We had some similar and for me I would drop the N rate and hope we get a kind spring. Last year we didn't and ours did 0.5t/a. So fingers crossed but I wouldn't spend too much on it
 

Flat 10

Member
Arable Farmer
Location
Fen Edge
It’s so frustrating. When I put it in I was hoping for a modest 3t/ha but I won’t get half that probably. Established nicely and nothing really spent until astrokerb. And as @John Slejpner says this makes the replacement crop issue a bit harder. You have all said leave it in the ground anyway which is helpful.
 
It’s so frustrating. When I put it in I was hoping for a modest 3t/ha but I won’t get half that probably. Established nicely and nothing really spent until astrokerb. And as @John Slejpner says this makes the replacement crop issue a bit harder. You have all said leave it in the ground anyway which is helpful.

Actually.. I was trying to suggest that you almost certainly DO have a re-drilling option.
I sprayed off 30% of my OSR post beast from the east last year, planted 280kg FSS barley with a Claydon mid April, it yielded bang on 5 t/ha with one fungicide.
Missed malting by a tiny N fraction, sold £170 sept, Straw stayed locally at a low (sensible) price.
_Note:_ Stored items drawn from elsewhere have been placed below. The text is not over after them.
Calculated properties

Within DFT (r2SCAN), interstitial H at the (4,2) single Shockley stacking fault on the (0001) plane of SiC (P6₃mc, no. 186) (6H stacking, Zhdanov indices ordered towards the Si face, total charge +1 e) (remark: not checked against measurements) is found to have a ΔE_seg (most stable site in or adjacent to the polar fault vs. the side where the guest is lower in energy, < 0 if bound) of 0.000 eV.
Within RPBE on r2SCAN geometries, Cr on Ru's site at the I2 stacking fault on (0001) in Ru (P63/mmc) (remark: not checked against measurements; this method finds another magnetic state) is found to have a segregation energy at the site closest to the fault plane (negative = bound) of 0.048 eV.
Within DFT (r2SCAN), Al_Cu at the ESF on the (111) plane in Cu (Fm-3m, no. 225) (remark: not checked against measurements) is found to have a segregation energy at the site closest to the fault plane (negative = bound) of -0.049 eV and a ΔE_seg (most favorable site near the fault, negative = segregation favored) of -0.054 eV.
Substitutional Si on the Al site at the (10-10) IDB* in AlN (P6₃mc, no. 186) (q = +1) was studied in HSE06 on r2SCAN geometries (remark: not checked against measurements), where its segregation energy at the site closest to the fault plane (negative = bound) equals 0.034 eV and its ΔE_seg (most favorable site near the fault, negative = segregation favored) equals -0.096 eV.
Within r2SCAN (VASP), interstitial H atom at a coherent twin interface on the (111) plane of GaAs (F-43m, no. 216) (twinned by rotation, not reflection, net charge +1) (remark: not checked against measurements; uncertain by about 0.005 eV from the potential step across the fault) is found to have a minimum segregation energy over sites in the planar fault, for the side of the polar fault on which the defect has the lower energy, negative if bound to the fault of -0.055 eV.
Within r2SCAN (VASP), Ti on Ge's site at the coherent twin boundary on (111) in Ge (Fd-3m) (charge 0) (remark: not checked against measurements) is found to have a segregation energy at the site closest to the fault plane (negative = bound) of -0.110 eV and a change in fault energy per 1% of sites, estimated for a dilute random solid solution of -3.7 mJ/m².
a single Zn-for-Si substitution in the terminating Co/Si plane of CoSi(100) was studied in r2SCAN+rVV10 on rescaled rev-vdW-DF2 geometries (remark: the same calculation in rev-vdW-DF2 missed its lab check on pure metals; the slab may have a lower magnetic state), where its E_segr from a like site at 4.4 Å depth to this site (negative if exothermic) equals -0.17 eV.
Within PBEsol on r2SCAN geometries, Mn on Mo's site at the top of the slip by 1/2[1-11] on (110) in Mo (Im-3m) (remark: not checked against measurements; this method finds another magnetic state) is found to have a segregation energy at the site closest to the fault plane (negative = bound) of -0.326 eV.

I wish i had sprayed and re-drilled the lot.
On medium and heavy clay here, and for some reason (actually nice top tilth with barley) WW following barley slightly superior to that following OSR.

You can grow 7t/ha barley IIRC...my agronomist would have you spray that off first calm day.( Assuming plant in your hand is anyway typical)
A plant in which CSFB has wrecked the growing point area is NOT the same as one in which a pigeon has nipped the top off. It will NOT branch off the bottom.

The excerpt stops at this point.